▶ [Text for analysis]
It's not clear from the explanation given in the commit message if the
new behavior is indeed sensible. The original intent of the code, as I
understand it, is to validate "commondir", to ensure that it is not
somehow corrupt (such as the user editing it and making it empty).
Following this change, that particular validation no longer takes
place. But, more importantly, what does it mean to fall back to
"default" for this particular worktree? I'm having trouble
understanding how the new behavior can be correct or desirable. (Am I
missing something obvious?)

> +               strbuf_addstr(sb, gitdir);
> +               ret = 0;
> +       } else {
Michal Suchanek Feb. 20, 2019, 5:16 p.m. UTC | #2
On Wed, 20 Feb 2019 11:55:46 -0500
Eric Sunshine <sunshine@sunshineco.com> wrote:

> On Wed, Feb 20, 2019 at 11:17 AM Michal Suchanek <msuchanek@suse.de> wrote:
> > Apparently it can happen that stat() claims there is a commondir file but when
> > trying to open the file it is missing.  
> 
> Under what circumstances?

I would like to know that as well. The only command tested was worktree
add which should not remove the file. Nonetheless running many woktree
add commands in parallel can cause the file to go away for some of
them. For many commands git calls itself recursively so there is
probably much more going on than the single function that creates the
worktree.

> 
> > Another even rarer issue is that the file might be zero size because another
> > process initializing a worktree opened the file but has not written is content
> > yet.  
> 
> Based upon the explanation thus far, I'm having trouble understanding
> under what circumstances these race conditions can arise. Are you
> trying to invoke Git commands in a particular worktree even as the
> worktree itself is being created?

It's explained in the following paragraph. If you have multiple
worktrees some *other* worktreee may be uninitialized.

> 
> Without this information being spelled out clearly, it is going to be
> difficult for someone in the future to reason about why the code is
> the way it is following this change.
> 
> > When any of this happnes git aborts failing to perform perfectly valid
> > command because unrelated worktree is not yet fully initialized.  
> 
> s/happnes/happens/
> 
> > Rather than testing if the file exists before reading it handle ENOENT
> > and ENOTDIR.  
> 
> One more comment below...
> 
> > Signed-off-by: Michal Suchanek <msuchanek@suse.de>
> > ---
> > diff --git a/setup.c b/setup.c
> > @@ -270,12 +270,20 @@ int get_common_dir_noenv(struct strbuf *sb, const char *gitdir)

▶ [Exercise details]
Using the thread on the worktree "commondir" change, reply to each point below.
1. As the first paragraph puts it, what was the original intent of the code?
2. Which command does Michal Suchanek say was the only one tested?
3. Which two error codes are to be handled instead of testing whether the file exists before reading it?

▶ [Dataset excerpts]
Computed values

Compound, Symmetry, Functional, Computed band gap [eV]
HfTi2AlC4, Pmmm, GGA-PBEsol, 0.0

Calculated properties

PbSiSb₂ (space group R3m) by revTPSS (remark: doubtful: it includes the strain energy of another functional's geometry) -> energy of formation 0.37 eV per atom
In₂PBi (space group R3m) by GGA-PBE -> volume 32.9 Å³ per atom
ordered AlTe₀.₅Se₀.₅ (space group R3m) by PBE+D3(BJ) -> volume 27.4 Å³ per atom
MgCd₅Se₃Te₃ (space group P3m1), +1% uniaxial strain parallel to [0001] by TPSS -> computed band gap 0.53 eV
RhAl (space group Pm-3m), on the lattice of NiAl by revPBE -> density of states within about 0.2 eV of the Fermi level 0.202 states/eV per atom, mean Fermi velocity 6.800 10⁵ m/s
FeCoNi₂ (space group Pmma), -0.8% biaxial strain parallel to (001) by EAM (force field) -> volume 11.0 Å³ per atom
Ba2CoWO6 (space group Fm-3m) by GGA-PBEsol -> net moment 0.30 μB per atom [measured: saturation moment per atom 0.21 μB (in a saturating field, 1.6 K, pulsed-field magnetization)]
SrHf₃O₆ (space group P4/mmm) by GGA-PBEsol -> energy of formation -2.75 eV per atom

First-principles data

Compound; Symmetry; Case; Method; Remark; Result
cubic Mg6 O8 Ti1; Fm-3m; missing O atom, 24e (0.23, 0, 0), under optimal growth conditions for forming this defect; r²SCAN with HSE06 band edges; further charges may be stable; "formation energy E_f of the defect with charge +2 for a Fermi level at the top of the valence band -4.73 eV; formation energy E_f of the defect with charge +1 for a Fermi level at the top of the valence band -1.72 eV; formation energy E_f of the defect with charge 0 for a Fermi level at the top of the valence band 2.31 eV"
Mn0.75Nb0.25NiP; Pnma; statistically disordered mixed crystal; r2SCAN; -; "average magnitude of the local Mn spin moment (atomic spheres) 3.54 μ_B; average magnitude of the local Nb spin moment (atomic spheres) 0.05 μ_B"
monoclinic Hf1 S3; P2_1/m; substitutional N on the S site, 2e (0.62, 0.25, 0.83); r²SCAN+rVV10 with HSE06 band edges; -; "unpaired electron count at charge +1 0.00; unpaired electron count at charge 0 1; unpaired electron count at charge -1 0.00"
rhombohedral Ba1 Cr2 O8 Rb2; R-3m; missing O atom, 6c (0, 0, 0.33); r²SCAN with HSE06 band edges; further charges may be stable; "unpaired electron count at charge +2 0.00; unpaired electron count at charge +1 1; unpaired electron count at charge 0 0.00"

## CsCoScSe3 in Cmcm
r²SCAN+rVV10 results
CBM effective mass: 2.20 m_e

## hexagonal CsSb4O6Br in P6/mmm, no. 191
r²SCAN+rVV10 results
oxygen 2p occupation number per atom: 5.0
occupied O 2p band centre relative to the VBM: -2.99 eV
bromine 4p occupation number per atom: 5.6
occupied Br 4p band centre relative to the VBM: -1.08 eV

## rhombohedral SnCrSe3 in R-3, no. 148
r²SCAN+rVV10 results
net spin moment: 0.60 μ_B/atom

## Dy2Mo2O7 in I41/a
r²SCAN+U results
average Bader volume of Dy: 13.2 Å³
average Bader volume of Mo: 10.9 Å³
average Bader volume of O: 12.5 Å³

## orthorhombic WHfSi in Pnma, no. 62
DFT (r2SCAN) results
hafnium 5d occupation number per atom: 3.2
occupied Hf 5d band center relative to the Fermi level: -2.85 eV
tungsten 5d occupation number per atom: 5.1
occupied W 5d band center relative to the Fermi level: -3.01 eV
silicon 3p occupation number per atom: 2.9
occupied Si 3p band center relative to the Fermi level: -4.09 eV

## monoclinic KRbCsI3 in P21/m, no. 11
r²SCAN+rVV10 results
cesium 5p occupation number per atom: 6.0
occupied Cs 5p band centre relative to the VBM: -7.12 eV
rubidium 4p occupation number per atom: 6.0
occupied Rb 4p band centre relative to the VBM: -9.65 eV
potassium 3p occupation number per atom: 6.0
occupied K 3p band centre relative to the VBM: -12.71 eV

## Cu2Se in P4212
DFT (r2SCAN) results
lightness (L*): 62
a* value: 1
colour coordinate b*: -3
C*ab: 3

## Sc2CrVO6 in R3
r²SCAN+U results
calculated bandgap: 1.64 eV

▶ [Written solution]
1. To validate "commondir", to ensure that it is not somehow corrupt (such as the user editing it and making it empty).
2. worktree add
3. ENOENT and ENOTDIR